Presents and tests a theory that helps explain the rise of environmentalist parties, gender equality, and same sex marriage - and the reaction that led to Brexit and the election of Trump.

Long description:
Cultural Evolution argues that people's values and behavior are shaped by the degree to which survival is secure; it was precarious for most of history, which encouraged heavy emphasis on group solidarity, rejection of outsiders, and obedience to strong leaders. For under extreme scarcity, xenophobia is realistic: if there is just enough land to support one tribe and another tribe tries to claim it, survival may literally be a choice between Us and Them. Conversely, high levels of existential security encourage openness to change, diversity, and new ideas. The unprecedented prosperity and security of the postwar era brought cultural change, the environmentalist movement, and the spread of democracy. But in recent decades, diminishing job security and rising inequality have led to an authoritarian reaction. Evidence from more than 100 countries demonstrates that people's motivations and behavior reflect the extent to which they take survival for granted - and that modernization changes them in roughly predictable ways. This book explains the rise of environmentalist parties, gender equality, and same-sex marriage through a new, empirically-tested version of modernization theory.

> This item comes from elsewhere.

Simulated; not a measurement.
{"formula": "MgPdAl2", "space_group": "Pnma", "property": "orbital make-up of the electronic states", "method": {"name": "r²SCAN, with Löwdin's projections of the states", "program": "our DFT code", "known_error": "In our tests on 61 crystals, our DFT code and VASP agreed within 0.05 eV on a centre and 1 point on a share nine times in ten, but another choice of orbitals often changes a share by 10 to 60% of itself, and typically moves a centre by 0.1 eV, or by 0.3 for an early metal's d and 0.7 for a metal's p."}, "notes": ["Our DFT code projects the states on free atoms' orbitals, made orthogonal by Löwdin's method, and our own script averages over energy, so counts and shares are approximate.", "A shell's centre is the mean energy of the middle 80% of its filled states, over all its element's atoms, and its marks are the means around their 10% and 90% points. Its count includes its share of the bonds, so a formally empty shell has one too.", "Energies are from the Fermi level, and states are counted down to −12 eV, or −17 for Al 3p. A shell may have gaps between its marks, so its centre is a mean and needn't be a level. Weight in a distant band can pull a mark far out, and the centre too.", "Densities of states are of both spins, and are converged to about 5%, except beside narrow peaks and in dips. Those at the Fermi level are averaged over about 0.1 eV, so beside a steep edge they take in its tail.", "The rest of the states lies in shells that aren't named, such as most elements' outer s, or in no orbital, as between the atoms. Most metals' empty p shells aren't projected on, so their neighbours' counts and shares take in part of that weight."], "values": {"filled_shells": {"Pd 4d": {"electrons_per_atom": 9.4, "centre_eV": -4.39, "lower_mark_eV": -5.6, "upper_mark_eV": -2.9}, "Al 3p": {"electrons_per_atom": 2.5, "centre_eV": -3.45, "lower_mark_eV": -7.1, "upper_mark_eV": -0.7}}, "states_at_the_fermi_level_per_eV_per_atom": 0.19, "mean_states_per_eV_per_atom_in_ranges_from_the_fermi_level": {"−1.5 to 0 eV": 0.32, "−0.3 to 0 eV": 0.23, "0 to 0.3 eV": 0.22, "0 to 1.5 eV": 0.28}, "shares_at_the_fermi_level_percent": {"Al 3p": 58, "Pd 4d": 11, "the rest": 30}, "states_at_the_fermi_level_per_eV_per_atom_of_its_element": {"Pd 4d": 0.087, "Al 3p": 0.23}}, "structure": {"cell": {"a": 14.617, "b": 7.452, "c": 5.027}, "sites": [["Mg", "4c", 0.1094, 0.25, 0.2398], ["Mg", "4c", 0.3618, 0.25, 0.9459], ["Pd", "4c", 0.1864, 0.25, 0.7254], ["Pd", "4c", 0.431, 0.25, 0.454], ["Al", "8d", 0.0366, 0.0582, 0.746], ["Al", "8d", 0.2117, 0.5561, 0.9322]], "relaxed_in": "r²SCAN", "starting_structure": "a calculated one from the Alexandria database"}, "ground_state": {"method": "r²SCAN", "program": "our DFT code", "energy_above_hull_meV_per_atom": 0, "magnetic_order": "none"}, "notes_on_the_results": {"notes": ["Within 1.5 eV of the Fermi level the density of states, per eV and atom and averaged over about 0.1 eV, is highest (0.40) at the lower end of that range. Within 1.5 eV of the Fermi level it is lowest (0.16) at +0.05 eV."]}, "run_times": {"this_property": ["Our DFT code, r²SCAN single point with density of states (32 atoms, 105 k-points, 585-point k-mesh for the density of states): 74 s on 16 vCPUs (AMD EPYC)."]}}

'This book is the product of an extremely ambitious project - ambitious in terms of the broad scope of the various aspects of society that its theoretical insights purport to explain, but also in terms of the range of the social science disciplines that are swept up and integrated into this 'Evolutionary Modernization theory'. One could even regard this enterprise as striving towards what would be the equivalent of 'unified field theory' in physics. What Chutzpah! And what a burden of proof such an ambitious enterprise would face. Remarkably, Inglehart succeeds in this demanding task, the ultimate product of which I regard as one of the most important works in the social sciences in decades.' Richard Gunther, Ohio State University
Table of Contents:
Introduction: overview of this book; 1. Evolutionary modernization and cultural change; 2. The rise of postmaterialist values in the West and the World; 3. Global cultural patterns; 4. The end of secularization?; 5. Cultural change, slow and fast: the distinctive trajectory of norms governing gender equality and sexual orientation; 6. The feminization of society and declining willingness to fight for one's country: the individual-level component of the long peace; 7. Development and democracy; 8. The changing roots of happiness; 9. The silent revolution in reverse: the rise of Trump and the authoritarian populist parties; 10. The coming of artificial intelligence society.